(CNN) A supernova brighter and larger than any other on record has been discovered by scientists at the Center for Astrophysics, a collaboration between the Smithsonian Astrophysical Observatory and the Harvard College Observatory.
A supernova is an extremely bright and powerful explosion of a dying, massive star that's at least five times the mass of the sun, according to NASA. Enormous stars burn large amounts of nuclear energy at their cores, which in turn makes the centers very hot. The heat generates outward pressure that prevents the star from collapsing.
However, that pressure has something to fight against as a star's gravity tries to compact it into the smallest, tightest ball possible. When a star runs out of energy, and thus heat, the pressure drops and gravity takes over. The star then collapses, creating shock waves that cause the outer part of the star to explode.
The researchers spotted this super bright supernova in 2016 using data from the Panoramic Survey Telescopes and Rapid Response System. Pan-STARRS is located at the Haleakala Observatory in Hawaii and consists of telescopes, astronomical cameras and a computing facility that continually survey the sky for objects and offer data on them.
The research team measured the newly discovered supernova using two scales: The total energy of the explosion, and the radiation -- or the amount of the explosion's energy that's visible as light, according to a study published Monday in the journal Nature Astronomy.
The light emitted in ordinary supernovae is usually less than 1% of the total energy. But this supernova, called SN2016aps, radiated more than five times the explosion energy of a typical supernova. After observing the explosion for two years, the scientists found the mass was between 50 to 100 times greater than the sun. The mass of a normal-sized supernova is between eight to 15 times greater.
The researchers were searching the night sky trying to pick out the "most exotic and the most rare types of supernova explosions," Edo Berger, professor of astronomy at Harvard University and co-author of the study, said.
"This is one of the best examples we've had," he added. "This is the type of event we estimate is something like one in 1,000 to one in 10,000 stars end their life in this way. So this is an extremely rare type of explosion and incredibly energetic. And this is exactly what we set out to find."
The astronomers chose to follow up on this supernova because it seemed to be in the middle of nowhere. But as it turns out, the supernova only appeared to be without celestial neighbors because it outshone its own host galaxy.
The galaxy in which the explosion was found doesn't have a name yet. But for now, we know the galaxy is about four billion light years away and is very reminiscent of the Magellanic Clouds, two dwarf galaxies that orbit our own galaxy, Berger said.

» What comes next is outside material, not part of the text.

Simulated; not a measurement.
{"conductor": "Ag (fcc)", "space_group": "Fm-3m (225)", "shape": "a free-standing wire along [111]", "atoms_in_the_bare_cut's_repeat": "Ag31", "nominal_diameter_nm_at_r²SCAN's_lattice": 0.98, "series": ["The wires of Ag (fcc) along [111]"], "about": "The ballistic conductance counts the channels that are open along the current, with the atoms at rest. It's the most that this perfect periodic structure could pass, with ideal contacts, and isn't a resistivity: a real line conducts far less once it's longer than a mean free path, and roughness can scatter its surface's states most.", "method": "Plane-wave PAW DFT in VASP, in r²SCAN, PBEsol, RPBE and PBEsol+SOC, at 450 eV, with the datasets Ag, about 11 Å of vacuum and no dipole correction. The structure is r²SCAN's, and in PBEsol and RPBE it's scaled evenly to that method's own bulk volume, without being relaxed again. PBEsol+SOC adds spin–orbit coupling to PBEsol's converged potential, without further self-consistency. The self-consistent run, which gives the work function, has a Gaussian smearing of 0.06 eV, and k-points that span 60 Å or more. In its fixed potential we took the bands and their slopes at 27 k-points in r²SCAN, on a mesh that is 3 times as fine near the Fermi level. Our own script then continued each level linearly across its cell of that mesh, found the chemical potential at 300 K, and averaged the number of open channels over the electrons' energies. The bulk's values are calculated likewise, along the same direction. The nominal diameter and cross-section are those of a cylinder that holds the conductor's atoms at the bulk's mean volume for an atom. The excess energy is at 0 K, over as much of the bulk crystal as its atoms make. 1 fΩ m² is 10⁻¹⁵ Ω m², and one quantum is 77.5 µS.", "structure_found_by": "Of the round cuts of about this diameter through the crystal, we took the one that breaks the fewest bonds for its girth, by a count of bonds and not by DFT. It keeps r²SCAN's bulk lattice along its axis, in the shortest repeat. PBEsol relaxed all its atoms, both as cut and from a shaken start with no symmetry. The shaken one ended no lower, to within 9 meV, so r²SCAN then relaxed the other. Longer repeats and other packings weren't searched, so it needn't be the lowest form, and a real wire might reconstruct or break up. r²SCAN's relaxation has 0.1 eV of smearing, and k-points that span 40 Å or more. With those it also tried a start with parallel moments and one with mixed signs. No moment of 0.1 μB stayed that lowers the cell by 3 meV, so the final runs start with no spin.", "tests": "Our sums gave free electrons' exact conductance within 1% in one, two and three dimensions, and that of model bands with a node or a small gap within about 4%. Several metals' bulk conductances are within about 1% of those that a second code, our DFT code, gave by another method, and CoSi's and CuAl2's within 3%. A finer mesh moved the bulks' by under 1%, and the semimetal NbAs's by 3%. In six wires, of Cu, Ru, Mo, NiAl, CoSi and NbAs, a cutoff of 600 eV, 5 Å more vacuum or denser k-points in the self-consistent run moved r²SCAN's conductance by at most 1.3%, its excess energy by 0.2% and its work function by 0.09 eV (2%). Two other settings matter more. Our sum can miscount where a k-point falls near a crossing or a small gap: in about 400 wires, a mesh that is three or more times as fine near the Fermi level moved the methods' conductances by a median 1%, by over 5% in about a tenth of them and by up to about 60%, and errors of 5 to 10% can remain even then. And relaxing on k-points that span 120 Å, rather than 40, moved the conductances of 18 small wires with no moments by a median 0.4%, and by 5 to 6% in three. Another wire's moved by about 15%.", "lab_check": "The conductance hasn't been checked against measurements. The work functions missed our check, on 23 clean faces of ten elements, in films of 1.5 nm or more, against Derry, Kern and Worth's recommended values (as arXiv:1902.07811 quotes them). On average r²SCAN's were 0.28 eV (5.9%) off, PBEsol's 0.20 eV (4.2%) and RPBE's 0.41 eV (8.7%), mostly too low, where our mark was 5%. Their changes between faces were 39 to 44% off, against a mark of 35%, though about 89% had the right sign.", "results": {"r²SCAN": {"ballistic_conductance_along": {"[111]": {"in_quanta_of_2e2_over_h": 5.5, "per_area_of_the_cross_section_per_fOhm_m2": 0.565, "the_bulk's_per_fOhm_m2": 0.865, "over_the_bulk's": 0.653, "quanta_with_the_chemical_potential_shifted_by_eV": {"-0.2": 3.86, "-0.1": 6.03, "+0.1": 4.98, "+0.2": 5.09}, "conductivity_over_the_bulk's_if_all_states_had_one_lifetime": 0.352}}, "density_of_states_at_the_chemical_potential_per_eV_and_atom_of_the_conductor": 0.407, "the_bulk's_density_of_states": 0.258, "work_function_eV": 4.01, "excess_energy_eV_per_atom": 0.506, "excess_energy_per_nominal_surface_J_m2": 1.15}, "PBEsol": {"lengths_scaled_by": 0.9872, "ballistic_conductance_along": {"[111]": {"in_quanta_of_2e2_over_h": 5.53, "per_area_of_the_cross_section_per_fOhm_m2": 0.583, "the_bulk's_per_fOhm_m2": 0.881, "over_the_bulk's": 0.662, "quanta_with_the_chemical_potential_shifted_by_eV": {"-0.2": 3.51, "-0.1": 6.01, "+0.1": 5.05, "+0.2": 5.65}, "conductivity_over_the_bulk's_if_all_states_had_one_lifetime": 0.35}}, "density_of_states_at_the_chemical_potential_per_eV_and_atom_of_the_conductor": 0.411, "the_bulk's_density_of_states": 0.262, "work_function_eV": 4.17, "excess_energy_eV_per_atom": 0.541, "excess_energy_per_nominal_surface_J_m2": 1.26}, "RPBE": {"lengths_scaled_by": 1.0253, "ballistic_conductance_along": {"[111]": {"in_quanta_of_2e2_over_h": 4.82, "per_area_of_the_cross_section_per_fOhm_m2": 0.471, "the_bulk's_per_fOhm_m2": 0.826, "over_the_bulk's": 0.57, "quanta_with_the_chemical_potential_shifted_by_eV": {"-0.2": 3.21, "-0.1": 5.79, "+0.1": 4.94, "+0.2": 4.96}, "conductivity_over_the_bulk's_if_all_states_had_one_lifetime": 0.326}}, "density_of_states_at_the_chemical_potential_per_eV_and_atom_of_the_conductor": 0.383, "the_bulk's_density_of_states": 0.284, "work_function_eV": 3.88, "excess_energy_eV_per_atom": 0.325, "excess_energy_per_nominal_surface_J_m2": 0.7}, "PBEsol+SOC": {"lengths_scaled_by": 0.9872, "ballistic_conductance_along": {"[111]": {"in_quanta_of_2e2_over_h": 5.56, "per_area_of_the_cross_section_per_fOhm_m2": 0.586, "the_bulk's_per_fOhm_m2": 0.88, "over_the_bulk's": 0.666, "quanta_with_the_chemical_potential_shifted_by_eV": {"-0.2": 3.37, "-0.1": 6.1, "+0.1": 4.79, "+0.2": 5.0}, "conductivity_over_the_bulk's_if_all_states_had_one_lifetime": 0.332}}, "density_of_states_at_the_chemical_potential_per_eV_and_atom_of_the_conductor": 0.425, "the_bulk's_density_of_states": 0.263}}, "agreement_on_the_conductance_per_area": {"[111]": {"range_across_methods_as_percent_of_their_mean": 21, "it_is": "below the bulk's in every method"}}, "inside_the_wire": {"about": "In r²SCAN. The shares of the conductance along [111] weigh each state by its projections on the atoms' spheres, which favour d orbitals.", "a_bond_joins_atoms_of_the_ideal_cut_within_A": 3.48, "percent_of_the_bulk's_bonds_lost": 29, "mean_change_in_a_bond's_length_percent": -1.5, "widest_distance_across_between_nuclei_A": 8.5, "percent_of_atoms_that_lost_a_bond": 77, "percent_of_the_conductance_on_those": 68}, "structure_in_r²SCAN": {"repeat_A": [[7.1102, 0.0, 0.0]], "currents'_directions": {"[111]": [1.0, 0.0, 0.0]}, "atoms_A": [["Ag", 0.0, 4.975, 8.617], ["Ag", 4.772, 5.789, 10.026], ["Ag", 2.338, 4.161, 7.208], ["Ag", 2.338, 6.602, 8.617], ["Ag", 4.772, 3.348, 8.617], ["Ag", 4.772, 5.789, 7.208], ["Ag", 2.338, 4.161, 10.026], ["Ag", 0.0, 7.496, 10.073], ["Ag", 0.0, 2.454, 7.161], ["Ag", 0.0, 4.975, 5.706], ["Ag", 0.0, 4.975, 11.528], ["Ag", 0.0, 7.496, 7.161], ["Ag", 0.0, 2.454, 10.073], ["Ag", 4.799, 3.291, 5.7], ["Ag", 2.311, 6.659, 11.534], ["Ag", 4.799, 8.344, 8.617], ["Ag", 2.311, 1.606, 8.617], ["Ag", 2.311, 6.659, 5.7], ["Ag", 4.799, 3.291, 11.534], ["Ag", 2.406, 9.003, 10.016], ["Ag", 2.406, 1.749, 5.828], ["Ag", 4.704, 8.201, 11.406], ["Ag", 4.704, 0.947, 7.218], ["Ag", 4.704, 5.778, 12.805], ["Ag", 2.406, 9.003, 7.218], ["Ag", 2.406, 4.172, 4.429], ["Ag", 4.704, 0.947, 10.016], ["Ag", 2.406, 4.173, 12.805], ["Ag", 4.704, 5.777, 4.429], ["Ag", 2.406, 1.749, 11.406], ["Ag", 4.704, 8.201, 5.828]]}, "run_times": ["r²SCAN relaxation of a bulk crystal, in VASP (1 atoms): 16 s on 16 vCPUs (Intel Xeon).", "r²SCAN bands of a bulk crystal, in VASP (1 atoms): 154 s on 16 vCPUs (AMD EPYC).", "PBEsol relaxation of a bulk crystal, in VASP, 2 runs (1 atoms): 5 to 8 s each on 16 vCPUs (Intel Xeon).", "PBEsol bands of a bulk crystal, in VASP (1 atoms): 69 s on 16 vCPUs (AMD EPYC).", "RPBE relaxation of a bulk crystal, in VASP, 2 runs (1 atoms): 6 to 12 s each on 16 vCPUs (Intel Xeon).", "RPBE bands of a bulk crystal, in VASP (1 atoms): 113 s on 16 vCPUs (Intel Xeon).", "PBEsol bands with spin–orbit coupling of a bulk crystal, in VASP (1 atoms): 325 s on 16 vCPUs (Intel Xeon).", "PBEsol relaxation of a wire, in VASP, 2 runs (31 atoms): 397 to 533 s each on 32 vCPUs (AMD EPYC).", "r²SCAN relaxation of a wire, in VASP (31 atoms): 677 s on 32 vCPUs (AMD EPYC).", "r²SCAN single point of a wire, in VASP, 2 runs (31 atoms): 661 to 725 s each on 32 vCPUs (AMD EPYC, Intel Xeon).", "r²SCAN bands of a wire, in VASP (31 atoms): 2,417 s on 32 vCPUs (Intel Xeon).", "r²SCAN single point of a bulk crystal, in VASP (1 atoms): 55 s on 16 vCPUs (Intel Xeon).", "PBEsol bands of a wire, in VASP (31 atoms): 1,242 s on 32 vCPUs (AMD EPYC).", "PBEsol single point of a bulk crystal, in VASP (1 atoms): 23 s on 16 vCPUs (Intel Xeon).", "RPBE bands of a wire, in VASP (31 atoms): 1,776 s on 32 vCPUs (AMD EPYC).", "RPBE single point of a bulk crystal, in VASP (1 atoms): 54 s on 16 vCPUs (AMD EPYC).", "PBEsol bands with spin–orbit coupling of a wire, in VASP (31 atoms): 4,560 s on 32 vCPUs (AMD EPYC)."]}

Because of its mass and brightness, the star could be a model of a pulsational pair-instability supernova -- a supernova event that occurs in stars at around 100 to 130 solar mass, the authors wrote in the study. This is incredibly rare for two reasons, Berger said.
"To get to the regime where stars can experience this type of explosion, they need to be born with incredibly high masses. At least 70 times the mass of our sun and maybe up to 250 times the mass of the sun," Berger said. "So stars like that are just incredibly rare. The other ingredient that's required is that the stars need to be born from gas that has low metal content. So it hasn't been enriched by previous generations of a lot of supernova explosions in order to build up these very massive stars.
"In the Milky Way Galaxy, which has experienced a lot of supernova explosions over its lifetime, we don't actually see stars like this. So the only way we can study them is by finding them when they explode in other galaxies," Berger said. "That's why these pulsational pair-instability and these pair-instability supernovae are so rare. They need these very special conditions that only allow one in 10,000 stars to achieve that."
The star's incredible size may be attributable to two smaller (but still huge) stars that merged before the explosion, the study said.
When a star explodes, usually a nebula or black hole is left behind. But because SN2016aps is so bright and massive, it's taking years to fade enough to let astronomers see what's behind it.
"These galaxies are collections of 100 billion stars," Berger said. "And yet this one supernova explosion outshone the entire galaxy for more than two years."
We're just now seeing the supernova, although it technically occurred four billion years ago, because it took this long for its light to reach us.
Discovering events like this explosion is "starting to get us on a track of understanding what these stars are doing in the last few moments of their lives," Berger said.
"This is amazing [that] a star like this probably lives somewhere between five and 10 million years ago, and we're seeing that in the very last, tiny fraction of that entire lifetime this star is becoming incredibly unstable," he added. "That to me is one of the questions that's kind of driving the need to find more of these types of explosions."
A separate study published Monday in Nature Astronomy found novae -- a star that increases in brightness, then fades to normal over time -- illuminate the sky via the shocks from explosions that create them.
Because SN2016aps was so luminous, we're very likely to be able to see other supernovae with next generation technology such as the Large Sypnotic Survey Telescope and NASA's James Webb Space Telescope, Berger said.
"Now that we know something like this exists in the universe, it gives us hope that with these next generation facilities, which are only two, three years away from being available, we might be able to see similar explosions like this from the first few hundred million years after the Big Bang."